Text block.
For the different things which it can mean to different people, the metaphorical use of the proper noun “Arun Shourie” was the historian’s take on the ideological extremities of the times. But metaphors can change, while the left, right and centre can remain where they are. And the “metaphor of extremities” did change, almost a decade later. On October 25, 2010, Ramachandra Guha was delivering a lecture, occasioned by the launch of his work, The Makers of Modern India (Penguin, 2010), at India Habitat Centre in Delhi. Responding to a question on Arun Shourie (in context of the the current crop of public intellectuals in India), Guha opted for a decadal reversal of metaphors, as he described Arun Shourie as “The Arundhati Roy of the Right”. Period.

Mr Shourie’s relation with the Left and Right isn’t as mysterious as something written on the newsroom wall of the paper he famously edited in its heydays in the late Seventies and Eighties. And the current Editor-in Chief of The Indian Express, Shekhar Gupta, doesn’t miss an opportunity to mention the “righteous” mystery of this pun: “Left says we (i.e. The Indian Express) are Right, the Right says we are Left. So we must be Right”. Arun Shourie may not fit in that newsroom. His shades of political opinion are more defined in his role beyond the blurred reams of journalistic fence-sitting.

Exercises to complete.
(A) According to the text about Arun Shourie, at which venue did Ramachandra Guha give his lecture on October 25, 2010?
(B) List every person whose full name appears in the text about Arun Shourie, including Shourie, giving each name once.

Dataset excerpt.
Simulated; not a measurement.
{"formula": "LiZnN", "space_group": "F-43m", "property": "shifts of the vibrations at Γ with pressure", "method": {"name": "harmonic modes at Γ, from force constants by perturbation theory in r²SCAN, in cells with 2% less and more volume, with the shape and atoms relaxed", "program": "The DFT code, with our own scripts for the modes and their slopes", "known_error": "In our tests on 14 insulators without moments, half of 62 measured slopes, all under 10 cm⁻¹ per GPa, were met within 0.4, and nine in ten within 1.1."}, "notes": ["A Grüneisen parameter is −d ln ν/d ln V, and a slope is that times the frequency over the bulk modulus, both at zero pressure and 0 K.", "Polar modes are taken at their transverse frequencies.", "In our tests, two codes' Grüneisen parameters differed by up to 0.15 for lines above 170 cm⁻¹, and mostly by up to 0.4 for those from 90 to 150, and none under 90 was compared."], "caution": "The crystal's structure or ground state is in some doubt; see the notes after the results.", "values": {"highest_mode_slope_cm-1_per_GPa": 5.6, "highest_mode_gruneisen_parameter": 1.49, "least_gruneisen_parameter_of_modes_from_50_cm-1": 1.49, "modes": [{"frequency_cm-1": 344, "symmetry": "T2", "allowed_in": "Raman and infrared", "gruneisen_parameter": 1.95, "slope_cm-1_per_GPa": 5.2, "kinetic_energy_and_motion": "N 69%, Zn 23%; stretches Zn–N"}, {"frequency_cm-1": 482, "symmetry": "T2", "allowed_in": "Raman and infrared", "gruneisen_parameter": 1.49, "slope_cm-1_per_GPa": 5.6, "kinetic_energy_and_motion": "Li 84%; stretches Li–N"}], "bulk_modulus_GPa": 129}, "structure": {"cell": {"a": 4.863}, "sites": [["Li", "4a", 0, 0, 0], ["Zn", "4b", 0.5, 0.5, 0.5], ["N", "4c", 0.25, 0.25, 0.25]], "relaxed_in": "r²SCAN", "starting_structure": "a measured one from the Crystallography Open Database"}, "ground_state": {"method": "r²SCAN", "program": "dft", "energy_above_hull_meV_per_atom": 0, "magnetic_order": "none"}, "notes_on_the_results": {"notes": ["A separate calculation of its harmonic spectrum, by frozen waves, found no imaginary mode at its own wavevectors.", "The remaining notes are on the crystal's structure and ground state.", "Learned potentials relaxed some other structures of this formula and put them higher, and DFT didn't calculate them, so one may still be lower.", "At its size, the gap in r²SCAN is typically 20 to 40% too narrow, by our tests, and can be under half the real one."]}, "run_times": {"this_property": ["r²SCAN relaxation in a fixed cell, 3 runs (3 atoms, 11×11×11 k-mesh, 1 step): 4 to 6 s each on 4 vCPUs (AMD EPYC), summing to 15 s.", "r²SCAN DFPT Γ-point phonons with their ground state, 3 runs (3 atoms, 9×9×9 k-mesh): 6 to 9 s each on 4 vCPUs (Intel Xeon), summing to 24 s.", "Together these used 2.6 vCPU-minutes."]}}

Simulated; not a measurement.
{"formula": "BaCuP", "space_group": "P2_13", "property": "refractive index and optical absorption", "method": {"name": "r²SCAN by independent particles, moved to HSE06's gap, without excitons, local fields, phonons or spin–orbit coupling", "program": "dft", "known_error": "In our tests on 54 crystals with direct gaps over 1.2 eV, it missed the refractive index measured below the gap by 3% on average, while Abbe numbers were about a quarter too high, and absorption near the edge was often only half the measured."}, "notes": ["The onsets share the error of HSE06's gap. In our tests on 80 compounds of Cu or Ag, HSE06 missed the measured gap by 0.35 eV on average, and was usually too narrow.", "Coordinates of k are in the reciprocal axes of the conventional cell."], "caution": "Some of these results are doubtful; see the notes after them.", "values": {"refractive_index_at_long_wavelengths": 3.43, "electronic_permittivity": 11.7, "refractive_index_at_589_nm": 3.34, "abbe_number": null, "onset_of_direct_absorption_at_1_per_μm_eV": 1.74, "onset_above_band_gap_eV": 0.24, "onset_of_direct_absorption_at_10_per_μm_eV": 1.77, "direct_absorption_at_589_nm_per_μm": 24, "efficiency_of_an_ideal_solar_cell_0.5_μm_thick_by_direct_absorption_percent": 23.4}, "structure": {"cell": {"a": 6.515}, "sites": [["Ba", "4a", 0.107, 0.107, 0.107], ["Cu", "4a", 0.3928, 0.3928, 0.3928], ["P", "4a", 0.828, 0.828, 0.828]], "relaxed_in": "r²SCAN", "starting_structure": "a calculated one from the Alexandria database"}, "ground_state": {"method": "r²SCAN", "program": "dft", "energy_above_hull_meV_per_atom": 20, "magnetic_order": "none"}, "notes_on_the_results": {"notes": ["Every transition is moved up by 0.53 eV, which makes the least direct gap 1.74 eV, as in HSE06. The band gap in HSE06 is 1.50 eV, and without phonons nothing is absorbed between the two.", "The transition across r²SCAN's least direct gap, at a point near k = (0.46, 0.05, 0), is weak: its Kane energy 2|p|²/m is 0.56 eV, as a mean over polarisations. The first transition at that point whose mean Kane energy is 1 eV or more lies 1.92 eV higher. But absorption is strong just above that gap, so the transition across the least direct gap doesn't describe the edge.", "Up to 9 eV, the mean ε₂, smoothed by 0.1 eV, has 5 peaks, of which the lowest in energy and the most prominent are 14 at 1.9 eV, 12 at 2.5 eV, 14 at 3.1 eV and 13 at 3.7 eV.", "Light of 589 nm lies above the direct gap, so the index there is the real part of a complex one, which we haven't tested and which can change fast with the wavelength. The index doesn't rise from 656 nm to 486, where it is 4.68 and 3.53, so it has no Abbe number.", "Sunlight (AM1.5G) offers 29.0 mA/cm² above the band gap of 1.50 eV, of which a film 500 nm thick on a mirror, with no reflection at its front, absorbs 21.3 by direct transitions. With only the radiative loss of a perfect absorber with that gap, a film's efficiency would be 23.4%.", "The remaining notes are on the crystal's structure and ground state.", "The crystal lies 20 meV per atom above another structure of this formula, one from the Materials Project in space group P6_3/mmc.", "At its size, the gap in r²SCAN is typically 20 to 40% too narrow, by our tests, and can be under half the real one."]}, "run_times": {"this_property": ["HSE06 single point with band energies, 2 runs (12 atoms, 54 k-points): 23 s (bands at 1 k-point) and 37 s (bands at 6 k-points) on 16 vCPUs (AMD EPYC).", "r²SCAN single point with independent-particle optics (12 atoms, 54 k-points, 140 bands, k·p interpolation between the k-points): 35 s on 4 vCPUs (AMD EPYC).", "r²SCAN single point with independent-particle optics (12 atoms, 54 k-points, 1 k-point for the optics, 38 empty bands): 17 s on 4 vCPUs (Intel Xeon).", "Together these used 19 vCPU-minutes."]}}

List of answers.
(A) India Habitat Centre in Delhi

(B) Arun Shourie, Ramachandra Guha, Arundhati Roy, Shekhar Gupta